[[ Passage provided open ]]

Obama expands religious support
It’s a campaign in which pastors cause controversy and Democrats compete for religious votes. The latest exit polls from North Carolina and Indiana’s primaries yesterday show where religiously-minded voters cast their vote.
CATHOLICS: Obama made gains among Catholics, a group he’s struggled to win and heavily lost in past primaries. According to First Read, he went from losing 70-30% in Pennsylvania and 63%-36% in Ohio, to finally narrowing it to 59%-41% in Indiana. The campaign boasts, “Barack Obama is building one of the largest grassroots campaigns of people of faith in history.” Doug Kmiec, who stirred the Catholic community with his endorsement of Obama, reiterated and explained his support:
I believe that my faith calls upon me at this time to focus on new efforts and untried paths to reduce abortion practice in America. Senator Obama’s emphasis on personal responsibility, rather than legal bickering over potential Supreme Court nominations in my judgment, best moves this issue forward.
WRIGHT: Rev. Jeremiah Wright had a mixed effect. Nearly half the voters in both primaries said the issue was important to their vote. In Indiana, 71% of the voters who said the issue was important went for Clinton, and 67% of the voters who said it wasn’t important went for Obama. In North Carolina, however, Obama won more votes from people who said the issue wasn’t important (72%) than Clinton did among those who considered it important (57%), the Associated Press reports. There was some speculation that Obama’s renunciation of Wright would dent his monolithic support from black voters, but 9 in 10 black voters cast their vote for him.

[[ Passage provided closed ]]

▶ _What to work on_:
According to the article on Obama's religious support, why does Doug Kmiec back Obama when it comes to reducing abortion practice? Explain in one to three sentences.

[[ Excerpted data open ]]

C 1.91 6.45 16.148
C -1.284 6.676 16.105
C 0.8 9.516 16.103
H 3.526 9.825 16.119
C 4.181 3.486 16.241
H 3.746 4.474 16.203
H 6.877 8.43 16.228
C 4.052 8.883 16.187
C -2.366 9.207 16.195
H -2.785 10.2 16.232
C 2.117 0.506 16.327
C 8.504 6.403 16.302
C 7.396 9.376 16.265
C 5.301 0.972 16.358
H 2.599 1.475 16.363
H 5.801 5.483 16.425
C 5.313 6.44 16.366
H -4.138 7.384 16.417
H -0.81 11.313 16.402
H 10.253 4.317 16.512
C 8.462 0.646 16.673
C 1.158 3.869 16.685
H 8.914 1.606 16.891
H 0.89 2.849 16.893
N 11.661 2.204 17.014
C 7.677 4.372 17.308
C -1.473 7.291 17.339
C 8.214 5.649 17.427
C 4.378 8.364 17.429
C -2.025 8.562 17.371
C 1.057 9.867 17.417
H -0.15 0.639 17.471
C 5.081 1.672 17.537
C 4.518 2.939 17.467
C 1.78 6.044 17.459
C 5.012 7.134 17.529
C -5.238 9.881 17.482
C -4.599 11.114 17.5
Si 10.863 3.591 17.627
C 1.404 4.739 17.739
C 1.602 11.109 17.712
H 4.084 11.141 17.855
C 12.225 1.261 18.011
H 7.443 3.777 18.182
H -1.198 6.772 18.248
H 0.813 9.167 18.208
H 1.978 6.752 18.256
H 4.121 8.927 18.319
H -2.19 9.072 18.315
H 2.298 0.211 18.432
H 4.339 3.52 18.366
H -1.336 4.53 18.379
H 8.43 6.064 18.406
H 7.688 9.317 18.395
H 5.349 1.227 18.488
H 5.274 6.714 18.494
C 11.178 0.342 18.623
H 9.855 3.151 18.635
H 8.328 0.072 18.738
H 0.81 2.441 18.823
H 1.306 4.404 18.763
H 10.466 0.91 19.226
C -0.082 1.917 19.157
H 5.121 10.936 19.273
H -0.702 2.618 19.722
H 0.237 1.138 19.853

A slab (C48Cu108H59N8Si), relaxed in r2SCAN+rVV10 with the first 54 atoms held:
224
Lattice="13.0813 0 0 -6.5407 11.3288 0 0 0 32.5" pbc="T T F"
Cu 2.907 0 6
Cu 7.267 0 6
Cu 11.628 0 6
Cu 0.727 1.259 6
Cu 5.087 1.259 6
Cu 9.448 1.259 6
Cu -1.454 2.518 6
Cu 2.907 2.518 6
Cu 7.267 2.518 6
Cu 0.727 3.776 6
Cu 5.087 3.776 6
Cu 9.448 3.776 6
Cu -1.454 5.035 6
Cu 2.907 5.035 6
Cu 7.267 5.035 6
Cu -3.634 6.294 6
Cu 0.727 6.294 6
Cu 5.087 6.294 6
Cu -1.454 7.553 6
Cu 2.907 7.553 6
Cu 7.267 7.553 6
Cu -3.634 8.811 6
Cu 0.727 8.811 6
Cu 5.087 8.811 6
Cu -5.814 10.07 6
Cu -1.453 10.07 6
Cu 2.907 10.07 6
Cu 1.454 0 8.056
Cu 5.814 0 8.056
Cu 10.174 0 8.056
Cu -0.727 1.259 8.056
Cu 3.634 1.259 8.056
Cu 7.994 1.259 8.056
Cu 1.454 2.518 8.056
Cu 5.814 2.518 8.056
Cu 10.174 2.518 8.056
Cu -0.727 3.776 8.056
Cu 3.634 3.776 8.056
Cu 7.994 3.776 8.056
Cu -2.907 5.035 8.056
Cu 1.454 5.035 8.056
Cu 5.814 5.035 8.056
Cu -0.727 6.294 8.056
Cu 3.634 6.294 8.056
Cu 7.994 6.294 8.056
Cu -2.907 7.553 8.056
Cu 1.454 7.553 8.056
Cu 5.814 7.553 8.056
Cu -5.087 8.811 8.056
Cu -0.727 8.811 8.056
Cu 3.634 8.811 8.056
Cu -2.907 10.07 8.056
Cu 1.454 10.07 8.056
Cu 5.814 10.07 8.056
Cu 6.575 1.24 10.132
Cu 10.879 1.231 10.061
Cu 2.158 1.269 10.11
Cu -0.001 2.476 10.076
Cu 4.347 2.49 10.095
Cu 8.699 2.546 10.115
Cu 2.186 3.762 10.106
Cu 10.889 3.766 10.05
Cu 0.015 5.03 10.071
Cu 4.323 4.989 10.135
Cu 8.71 5.035 10.145
Cu -2.221 6.284 10.087
Cu 2.188 6.303 10.133
Cu 6.554 6.287 10.098
Cu -0.001 7.503 10.078
Cu 4.371 7.537 10.09
Cu -2.195 8.802 10.105
Cu 2.202 8.791 10.08
Cu -4.392 10.025 10.105
Cu 4.331 10.028 10.15
Cu -0.008 10.059 10.127
Cu -2.164 11.291 10.055
Cu 2.164 11.312 10.091
Cu 6.539 11.304 10.098
Cu 6.49 3.749 10.15
Cu 8.71 7.566 10.163
Cu 6.506 8.832 10.192
Cu 5.114 1.19 12.043
Cu 11.617 2.479 12.036
Cu 0.676 3.709 12.045
Cu -1.434 5.013 12.033
Cu 5.088 6.212 12.044
Cu 0.754 8.679 12.008
Cu -3.583 11.324 11.961
Cu 9.455 1.283 12.072
Cu 9.549 3.775 12.134
Cu 7.22 4.976 12.136
Cu -1.407 7.49 12.067
Cu 5.018 11.308 12.084
Cu 7.278 0.019 12.245
Cu 0.613 1.262 12.196
Cu 2.874 2.451 12.208
Cu 7.261 2.499 12.217
Cu 2.803 5.052 12.178
Cu 0.696 6.237 12.24
Cu -3.598 6.38 12.192
Cu 2.988 7.561 12.159
Cu 7.217 7.566 12.157
Cu -1.372 9.994 12.2
Cu 2.816 10.113 12.173
Cu 4.993 3.693 12.269
Cu 5.065 8.805 12.307
Cu -3.567 8.862 12.265
Cu -5.811 10.111 12.266
N 1.044 0.069 13.801
H 1.922 0.602 13.817
H 6.723 7.583 13.805
N 1.53 10.243 13.828
N 3.73 3.152 13.872
N 1.711 5.766 13.885
N 3.913 8.147 13.897
H 0.739 9.603 13.947
N -2.324 9.695 13.88
H 5.235 0.912 14.124
H 0.025 3.653 14.132
H -2.792 10.563 14.13
H 3.204 3.978 14.154
H 4.865 5.648 14.157
N 9.174 6.517 14.165
H 2.267 6.572 14.16
H 3.428 8.992 14.181
C 9.907 4.223 14.283
C 7.522 4.731 14.313
C 8.866 5.203 14.257
H -0.876 7.44 14.284
C 9.597 2.867 14.42
H -2.158 4.575 14.435
H -4.584 9.025 14.436
H 10.342 0.138 14.48
C 8.256 2.42 14.483
C 7.231 3.366 14.465
H 6.748 5.453 14.522
H 10.406 2.17 14.591
H 8.03 1.394 14.728
H 6.223 3.058 14.7
Si 8.02 7.669 14.694
H 6.024 9.503 14.993
C 4.853 1.324 15.063
C 4.062 2.475 15.05
C 0.339 4.108 15.077
C 1.206 5.206 15.063
C 4.764 6.184 15.104
C 4.253 7.483 15.084
C -2.157 8.992 15.071
C 2.003 10.492 15.121
C -1.408 7.815 15.163
C -5.825 11.263 15.161
C 3.193 11.198 15.343
H 1.796 1.703 15.685
C 6.518 10.192 15.673
C 1.266 0.845 16.073
H 7.533 7.377 16.066
H 0.436 9.384 16.108
H -0.82 2.743 16.243
C -2.836 9.425 16.228
C 1.309 10.016 16.249
H -3.437 10.326 16.183
H -0.663 11.192 16.223
C 5.247 0.736 16.255
C 3.644 2.979 16.294
C -0.139 3.585 16.27
H 3.014 3.857 16.32
H 5.555 4.576 16.277
C 5.114 5.562 16.294
C 1.578 5.747 16.308
H 2.225 6.613 16.334
C -1.375 7.087 16.34
C 4.047 8.098 16.329
H -0.843 6.151 16.366
H 3.669 9.105 16.362
C 10.14 0.206 16.625
H 11.065 0.753 16.765
H 7.931 4.486 17.002
C 6.459 9.989 17.048
H 9.731 2.957 17.242
C 1.162 0.663 17.439
H 10.413 4.578 17.426
C -2.752 8.724 17.42
H 5.955 9.114 17.423
C 4.85 1.261 17.477
C 4.039 2.389 17.482
C 0.259 4.112 17.494
C 1.13 5.198 17.497
C 4.894 6.18 17.517
C 4.335 7.45 17.519
C -2.024 7.54 17.484
C 1.728 10.341 17.529
C 2.86 11.128 17.731
C 9.747 3.842 17.883
H 8.777 6.371 17.946
C -6.031 10.872 17.94
C 8.325 4.402 18.024
H 1.609 1.392 18.104
H 7.444 2.454 18.221
H -3.281 9.101 18.289
H 5.17 0.795 18.402
H 3.708 2.827 18.419
H -0.113 3.689 18.419
H 1.451 5.643 18.433
H 5.17 5.685 18.437
H -1.964 6.97 18.403
H 1.164 9.967 18.377
N 8.223 5.769 18.541
H 4.145 7.966 18.454
H 9.722 0.063 18.731
C 7.435 3.407 18.754
H 10.172 3.545 18.844
H 6.403 3.753 18.805
H -6.086 10.689 19.006
H 7.789 3.218 19.77
C 8.462 6.128 19.943
H 8.717 7.194 19.898
H -2.529 5.504 20.1
H 6.381 6.593 20.296
C 9.621 5.427 20.663
H 9.411 4.368 20.826
C 7.182 6.026 20.773
H 6.852 4.992 20.877
H -3.303 5.882 21.643
H 7.342 6.427 21.777

A slab (C42Cu108H44N7Si), relaxed in r2SCAN+rVV10 with the first 54 atoms held:
202
Lattice="13.0813 0 0 -6.5407 11.3288 0 0 0 32.5" pbc="T T F"
Cu 2.907 0 6
Cu 7.267 0 6
Cu 11.628 0 6
Cu 0.727 1.259 6
Cu 5.087 1.259 6
Cu 9.448 1.259 6
Cu -1.454 2.518 6
Cu 2.907 2.518 6
Cu 7.267 2.518 6
Cu 0.727 3.776 6
Cu 5.087 3.776 6
Cu 9.448 3.776 6
Cu -1.454 5.035 6
Cu 2.907 5.035 6
Cu 7.267 5.035 6
Cu -3.634 6.294 6
Cu 0.727 6.294 6
Cu 5.087 6.294 6
Cu -1.454 7.553 6
Cu 2.907 7.553 6
Cu 7.267 7.553 6
Cu -3.634 8.811 6
Cu 0.727 8.811 6
Cu 5.087 8.811 6
Cu -5.814 10.07 6
Cu -1.453 10.07 6
Cu 2.907 10.07 6
Cu 1.454 0 8.056
Cu 5.814 0 8.056
Cu 10.174 0 8.056
Cu -0.727 1.259 8.056
Cu 3.634 1.259 8.056
Cu 7.994 1.259 8.056
Cu 1.454 2.518 8.056
Cu 5.814 2.518 8.056
Cu 10.174 2.518 8.056
Cu -0.727 3.776 8.056
Cu 3.634 3.776 8.056
Cu 7.994 3.776 8.056
Cu -2.907 5.035 8.056
Cu 1.454 5.035 8.056
Cu 5.814 5.035 8.056
Cu -0.727 6.294 8.056
Cu 3.634 6.294 8.056
Cu 7.994 6.294 8.056
Cu -2.907 7.553 8.056
Cu 1.454 7.553 8.056
Cu 5.814 7.553 8.056
Cu -5.087 8.811 8.056
Cu -0.727 8.811 8.056
Cu 3.634 8.811 8.056
Cu -2.907 10.07 8.056
Cu 1.454 10.07 8.056
Cu 5.814 10.07 8.056
Cu 6.571 1.236 10.133
Cu 10.88 1.232 10.065
Cu 2.157 1.276 10.117
Cu -0.004 2.482 10.074
Cu 4.335 2.483 10.086
Cu 8.701 2.541 10.118
Cu 2.191 3.762 10.13
Cu 6.52 3.752 10.103
Cu 10.887 3.768 10.053
Cu 0.014 5.03 10.069
Cu 4.316 5.012 10.108
Cu 8.716 5.041 10.141
Cu -2.219 6.288 10.089
Cu 6.555 6.293 10.094
Cu 0.002 7.501 10.081
Cu 4.368 7.545 10.089
Cu -2.193 8.804 10.108
Cu 2.201 8.785 10.081
Cu -4.393 10.032 10.11
Cu -0.007 10.057 10.129
Cu -2.168 11.291 10.061
Cu 2.161 11.31 10.092
Cu 6.539 11.306 10.098
Cu 2.187 6.291 10.157
Cu -4.368 7.571 10.166
Cu 6.508 8.835 10.191
Cu 4.331 10.031 10.153
Cu 2.94 0.011 11.971
Cu 11.607 2.487 12.041
Cu 0.67 3.712 12.048
Cu -1.442 5.014 12.034
Cu 5.088 6.219 12.041
Cu 0.755 8.674 12.014
Cu 5.106 1.216 12.054
Cu 9.45 1.281 12.076
Cu 5.023 3.733 12.099
Cu 9.534 3.776 12.137
Cu 7.225 4.98 12.121
Cu -1.405 7.496 12.071
Cu 5.015 11.309 12.092
Cu 7.272 0.02 12.25
Cu 0.604 1.268 12.178
Cu 7.243 2.5 12.211
Cu 0.701 6.223 12.24
Cu -3.593 6.384 12.2
Cu 2.981 7.536 12.166
Cu 7.222 7.571 12.156
Cu -1.377 10.01 12.195
Cu 2.813 10.102 12.172
Cu 2.917 2.462 12.262
Cu 2.837 5.008 12.26
Cu 5.059 8.796 12.3
Cu -3.571 8.873 12.271
Cu -5.818 10.115 12.274
N 0.945 0.053 13.817
H 6.699 7.577 13.796
N 1.504 10.206 13.812
H 1.77 0.664 13.854
N 1.605 5.799 13.931
N 3.905 8.088 13.892
H 0.704 9.576 13.929
N -2.378 9.761 13.853
H 5.06 0.973 14.146
N 3.153 2.866 14.119
H 4.652 5.499 14.122
H -2.827 10.645 14.086
H -0.167 3.777 14.178
N 9.12 6.462 14.154
H 2.2 6.579 14.196
H 3.465 8.951 14.197
C 9.803 4.158 14.311
C 7.429 4.709 14.312
C 8.782 5.153 14.258
H -1.019 7.465 14.298
H 2.53 3.611 14.418
H 10.307 0.111 14.469
C 8.12 2.384 14.498
C 9.468 2.811 14.457
C 7.112 3.349 14.458
H -2.262 4.5 14.468
H 6.659 5.441 14.5
H -4.589 8.983 14.485
H 10.263 2.101 14.639
H 7.879 1.36 14.741
H 6.089 3.057 14.66
Si 7.991 7.629 14.697
H 6.089 9.365 15.02
C 4.755 1.337 15.131
C 0.151 4.222 15.126
C 1.074 5.276 15.11
C 4.628 6.05 15.068
C 4.23 7.389 15.063
C -2.212 9.093 15.068
C 1.993 10.421 15.107
C 3.768 2.329 15.223
C -1.52 7.885 15.175
C -5.967 11.254 15.166
C 3.173 11.141 15.332
H 1.364 1.841 15.657
C 6.498 10.114 15.693
H 6.182 0.111 16.131
C 0.96 0.928 16.065
H 7.485 7.316 16.057
H 0.435 9.29 16.086
H 5.283 4.369 16.216
C 4.945 5.394 16.248
C -2.849 9.591 16.222
C 1.316 9.909 16.23
H -3.405 10.521 16.162
C 5.412 0.859 16.252
H -1.087 2.925 16.291
C -0.365 3.732 16.318
C 4.106 8.015 16.314
C 1.468 5.8 16.356
H -1.038 6.213 16.403
H 2.163 6.628 16.382
C -1.517 7.177 16.365
H 3.807 9.049 16.356
C 3.434 2.769 16.525
C 10.13 0.127 16.617
H 2.67 3.528 16.638
H 11.046 0.688 16.757
C 6.448 9.929 17.069
C 0.864 0.759 17.434
C -2.802 8.901 17.422
C 5.089 1.321 17.521
C 0.046 4.251 17.541
C 0.976 5.288 17.544
C 4.813 6.025 17.477
C 4.372 7.341 17.495
C -2.144 7.678 17.5
H 6.053 9.003 17.454
C 1.75 10.205 17.512
C 4.079 2.273 17.642
C 2.872 11.005 17.72
C -6.17 10.895 17.95
H 1.198 1.555 18.089
H -3.31 9.316 18.285
H 5.605 0.935 18.392
H 5.04 5.493 18.392
H -2.129 7.111 18.423
H 4.242 7.867 18.436
H 1.198 9.805 18.356
H -0.359 3.861 18.467
H 1.31 5.722 18.48
H 3.795 2.647 18.621
H 3.204 11.244 18.722
H 6.873 10.724 19.019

[[ Excerpted data closed ]]

▶ _Response_:
Kmiec believes his faith calls upon him at this time to focus on new efforts and untried paths to reduce abortion practice in America. In his judgment, Senator Obama's emphasis on personal responsibility, rather than legal bickering over potential Supreme Court nominations, best moves this issue forward.